Whole milk is less than 4% fat. When you step up to half–and–half, cream and such, you’re doing heavy lifting. Heavy cream can be as much as 40% fat. Half–and–half is half milk and half cream, so we’re talking about something in the range of 20% fat (“coffee cream” is lower—more like 12–15%). Cream is a great ingredient. It reduces flawlessly; it adds richness and an incomparable smoothness to sauces. Still, you won’t use it that often. Luckily, its fat content gives it great staying power. Buy heavy whipping cream in half–pints and keep it in the coldest part of your fridge, and it will keep for weeks.
Sour cream, like buttermilk, is cultured. It has a nice tang, but it’s unstable. You can’t heat it without mixing in some sort of starch (cornstarch is usual; about one teaspoon per cup), or it will separate into an ugly mess.
A couple of years ago, we wouldn’t have included crème fraiche. Although it’s easy to make at home, most cooks don’t have the time, patience or counter space. These days, though, you can buy crème fraiche in small containers at the grocery store. It has less tang than sour cream, but it has subtle fruity notes, and doesn’t collapse under pressure (you can heat it and it won’t separate).
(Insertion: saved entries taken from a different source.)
According to r²SCAN+D3(BJ)-ATM, the neutral strontium vacancy (VSr) (14-fold site) in Sr5InGe2 [Fmmm] (32 atoms per supercell, pure elements as reference) has an E_form of 1.67 eV.
At the SevenNet-l3i5 (machine-learned potential) level, the neutral arsenic vacancy (VAs) in Pd4Cu3As [I4/mmm] (32 atoms per supercell, pure elements as reference) shows an E_form of 1.56 eV.
At the DFT-PBEsol level, the neutral arsenic vacancy (VAs) (next to 4 Ga) in InGa2AsSb2 [Pm] (24 atoms per supercell, pure elements as reference) shows an E_form of 2.49 eV.
According to DFT-PBEsol, a neutral interstitial boron atom (B_i) in Hf4Zr3N8 [C2/m] (30 atoms per supercell, pure elements as reference) (remark: doubtful) has an E_form of 1.88 eV.
At the optPBE-vdW level, a neutral N interstitial in YNi4Zn8 [C2/m] (26-atom cell, from the pure elements) (remark: doubtful: it includes the strain energy of another functional's geometry) shows an E_form of 0.37 eV.
According to SevenNet-l3i5 (machine-learned potential), a neutral interstitial hydrogen atom (H_i) in Cd3InAlO6 [R3m] (33 atoms per supercell, pure elements as reference) has an E_form of -0.17 eV.
According to DFT (LDA), a neutral Ni vacancy in LuNi4Cd [F-43m] (24-atom cell, from the pure elements) (remark: doubtful: it includes the strain energy of another functional's geometry) has an E_form of 1.87 eV.
At the r²SCAN+SOC level, the neutral germanium vacancy (VGe) (site 5 of 11) in Ge11SiC4 [Pm] (48 atoms per supercell, pure elements as reference) (remark: doubtful: it includes the strain energy of another functional's geometry) shows an E_form of 0.36 eV.
According to MACE-MPA-0 (machine-learned potential), neutral antisite selenium on the bromine sublattice (SeBr) (site 1 of 2) in Tl2SeBr6 [I4/m] (36 atoms per supercell, pure elements as reference) has an E_form of 1.02 eV.
According to rev-vdW-DF2, a neutral Si vacancy (10-fold site) in HfTi3C2Si2 [Pm] (32-atom cell, from the pure elements) (remark: doubtful: it includes the strain energy of another functional's geometry) has an E_form of 1.10 eV.
At the hybrid DFT (HSE06) level, neutral antisite nitrogen on the carbon sublattice (NC) in Ti3NbC2N2 [Cmmm] (32 atoms per supercell, pure elements as reference) (remark: doubtful: it includes the strain energy of another functional's geometry) shows an E_form of -1.22 eV.
According to BEEF-vdW, the neutral silver self-interstitial (Ag_i) in Au12AgZn3 [P4/mmm] (32 atoms per supercell, pure elements as reference) (remark: doubtful: it includes the strain energy of another functional's geometry) has an E_form of 3.61 eV.
At the DFT-PBEsol level, a neutral interstitial copper atom (Cu_i) in Cd2Hg2STe3 [Pmm2] (32 atoms per supercell, pure elements as reference) shows an E_form of 1.35 eV.
According to r²SCAN+rVV10, neutral antisite tin on the sulfur sublattice (SnS) in TaSnSSe3 [P3m1] (24 atoms per supercell, pure elements as reference) (remark: doubtful: it includes the strain energy of another functional's geometry) has an E_form of 2.56 eV.
At the WC level, the neutral carbon vacancy (VC) in Nb2MoCN2 [P3m1] (24 atoms per supercell, pure elements as reference) (remark: doubtful: it includes the strain energy of another functional's geometry) shows an E_form of 2.94 eV.
According to rVV10, the neutral tungsten self-interstitial (W_i) in WMo2VSe8 [Pmm2] (24 atoms per supercell, pure elements as reference) has an E_form of 4.36 eV.
At the DFT-PBEsol level, the neutral lanthanum vacancy (VLa) (site 4 of 4) in CaLa9Y2 [P4/mmm] (24 atoms per supercell, pure elements as reference) shows an E_form of 1.63 eV.
According to hybrid DFT (HSE06), the neutral sulfur self-interstitial (S_i) in Cu2Cr3SbS8 [R-3m] (28 atoms per supercell, pure elements as reference) (remark: doubtful: it includes the strain energy of another functional's geometry) has an E_form of 2.73 eV.
At the DFT-PBEsol level, neutral antisite scandium on the platinum sublattice (ScPt) in ScPt2Zn [P6_3/mmc] (32 atoms per supercell, pure elements as reference) shows an E_form of 0.72 eV.
At the optB88-vdW level, the neutral sulfur vacancy (VS) in Hf4AuC2S [P-6m2] (32 atoms per supercell, pure elements as reference) (remark: doubtful: it includes the strain energy of another functional's geometry) shows an E_form of 4.41 eV.
At the DFT (r2SCAN) level, neutral antisite silver on the palladium sublattice (AgPd) (next to 2 Ag and 10 Pd) in Pd3Ag [Cmmm] (supercell size: 32 atoms, chemical potential limit: Ag-rich) shows an E_form of -0.15 eV.
According to r²SCAN+SOC, the neutral bismuth vacancy (VBi) (6-fold site) in Rh3Bi2S2 [R-3m] (28 atoms per supercell, pure elements as reference) has an E_form of 1.53 eV.
At the DFT (LDA) level, a neutral Co vacancy (site 1 of 2) in MoRu7Co2 [Cm] (30-atom cell, from the pure elements) (remark: doubtful: it includes the strain energy of another functional's geometry) shows an E_form of 2.86 eV.
According to DFT-PBEsol, a neutral O vacancy (site 4 of 4) in NaMnO4 [P21/c] (24-atom cell, from the pure elements) has an E_form of 1.64 eV.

Most cooks use unsalted, 93–score AA butter. But even within that designation there are variations in water content. Butter freezes with grace, so buy name brands when they’re on sale (pay attention over holidays), wrap them well, and thaw as necessary.
Salted butters can be divided between cultured and uncultured. There’s nothing wrong with salted butter at the table, but if you have a chance to try cultured butter (most of it is made in Europe, though there are small–scale producers in the US), try it. It’s butter like you’ve never had before.
When it comes to eggs, fresh beats anything else—organic production, shell color, free ranging. Look at the expiration date on the end of the carton, and buy the ones with the longest life. If you’re committed to non–factory farms, don’t despair. First, look for places that move a lot of eggs (when it comes to organic, that’s not necessarily the big–box grocery). Second, keep in mind that eggs are surprisingly durable. Three or four days’ difference in expiration dates isn’t going to matter that much, unless you’re planning to poach them.
If you only keep one cheese on hand, it should be Parmagiano or another hard, aged grating cheese (Grana Padrano is a less expensive, though less tasty, substitute). It’s an ingredient in many European and American recipes and can add a layer of flavor to any number of dishes. Because it’s aged, it keeps well for several months in the refrigerator, so there’s no reason not to keep a chunk on hand. Other common cheeses in cooking are Cheddar and a Swiss type (Emmenthal and Gruyere are names you might see). Dave might suggest a blue type, but Janet finds blue cheese vile.